February 21, 2017
The ICCE, which is a “non-profit making association”, features 10 OEMs in its membership, including Brother, Canon, Epson, HP Inc, Kyocera, Lexmark, OKI, Ricoh, Samsung and Xerox, and it noted that “a collaborative approach to tackling counterfeit imaging supplies” formed its activities in 2016. Last year saw it continue a campaign to “raise awareness of the growing issue of counterfeit imaging supplies”, as well as “work in collaboration with law enforcement to help pursue counterfeiters”.
The organisation claims it “went from strength-to-strength” in 2016, and “continued to expand its face-to-face education and engagement programme with law enforcement officials” across the EMEA (Europe, Middle East and Africa) through “attending or facilitating training events”. Members also “met with hundreds of police, customs officials and members of other bodies involved in the enforcement of intellectual property rights […] during the course of the year”.
It added that the coalition also “made a concerted effort to support events across Africa”, including “new counterfeit training in Kenya” as well as the United Arab Emirates (UAE) and Europe, while in the UK it “achieved significant exposure at the Interpol IP Crime Conference through a sponsorship agreement”. Training and education services alongside “its close collaboration with law enforcement” also saw a “number of successful raids during the year”.
These included one “seizing thousands of counterfeits in Ajman and Dubai in June” and another in Ras Al Khaimah in August, and “two new videos” were launched that “targeted law enforcement officials and consumers”, aiming to “help raise the profile of ICCE and its purpose”, alongside “awareness of counterfeiting and issues affecting the imaging supplies market”, with both said to have “inspired action to help combat these issues”.
Both videos were supported by Interpol as well as the UK’s HM Revenue & Customs (HMRC) and the Chartered Trading Standards Institute, with both said to have “proved very successful”, as the law enforcement video has been viewed “by officers in countries as far as Zimbabwe, Trinidad & Tobago, Mexico and Oman”. In future, the ICCE “intends to use the videos as part of its ongoing work”, with plans to launch two more in 2017.
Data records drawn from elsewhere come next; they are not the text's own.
1. rhombohedral Al7CrO12 (R-3, rhombohedral): ML-r2SCAN shifted to the HSE06 gap birefringence value (Δn) at λ = 589 nm 0.0098
2. monoclinic AgCd3Cl8 (C2/m, monoclinic): ML-r2SCAN+rVV10 shifted to the HSE06 gap birefringence value (Δn) at λ = 589 nm 0.54
3. SrGe(PO4)2 (C2/m): ML-r2SCAN shifted to the HSE06 gap birefringence value (Δn) at λ = 589 nm 0.032
4. orthorhombic BaSrMgSb2 (Cmc2_1, orthorhombic): ML-r2SCAN+rVV10 shifted to the HSE06 gap birefringence value (Δn) at λ = 589 nm 0.159
5. rhombohedral CsRhO2 (R-3m, rhombohedral): ML-r2SCAN shifted to the HSE06 gap birefringence value (Δn) at λ = 589 nm 0.42
6. tetragonal Ca4SbPO (I4mm, tetragonal): ML-r2SCAN shifted to the HSE06 gap birefringence value (Δn) at λ = 589 nm 0.112
7. tetragonal C18H14N2O4 (I4mm, tetragonal): ML-r2SCAN+rVV10 shifted to the HSE06 gap birefringence value (Δn) at λ = 589 nm 0.44
8. monoclinic RaAl2Ge2O8 (C2/c, monoclinic): ML-r2SCAN shifted to the HSE06 gap birefringence value (Δn) at λ = 589 nm 0.0116
9. RaY2NiO5 (Immm): ML-r2SCAN+U shifted to the HSE06 gap birefringence value (Δn) at λ = 589 nm 0.037
10. monoclinic ordered Cs0.5K0.5AuBr4 (C2, monoclinic): ML-r2SCAN+rVV10 shifted to the HSE06 gap birefringence value (Δn) at λ = 589 nm 0.61
11. BeZnTe2 (Cm): ML-r2SCAN+rVV10 shifted to the HSE06 gap birefringence value (Δn) at λ = 589 nm 0.040
12. tetragonal ordered Na0.25Li0.5Rb0.25Se (P-42m, tetragonal): ML-r2SCAN+rVV10 shifted to the HSE06 gap birefringence value (Δn) at λ = 589 nm 0.66
13. CaZnMnO5 (C2/c): ML-r2SCAN shifted to the HSE06 gap birefringence value (Δn) at λ = 589 nm 0.71
14. CrTaO4 (I41md): ML-r2SCAN+U shifted to the HSE06 gap birefringence value (Δn) at λ = 589 nm 0.096
15. trigonal Ba3Sc2WO9 (P-3m1, trigonal): ML-r2SCAN shifted to the HSE06 gap birefringence value (Δn) at λ = 589 nm 0.0049
16. hexagonal Cs3Nb3MoTe8 (P6_3/mmc, hexagonal): ML-r2SCAN+rVV10 shifted to the HSE06 gap birefringence value (Δn) at λ = 589 nm 0.81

Another area of growth was its continued expansion of its “online presence to help reach its target audiences”, including “new and informative videos and news articles” on the ICCE website, YouTube and “online platforms of stakeholders”, while social media “played a significant role” in helping “engage with a wider audience about tackling counterfeit imaging supplies”, the ICCE’s Twitter followers “increasing by over 110 percent”.
Focusing on this year, the ICCE will “celebrate its 20th anniversary in its fight against fake imaging supplies”, and will “continue to expand its educational programme and awareness-raising initiatives across [the] EMEA”, as well as proceed with “further collaboration with governments, police and customs agencies to clamp down on illegal supply chains”.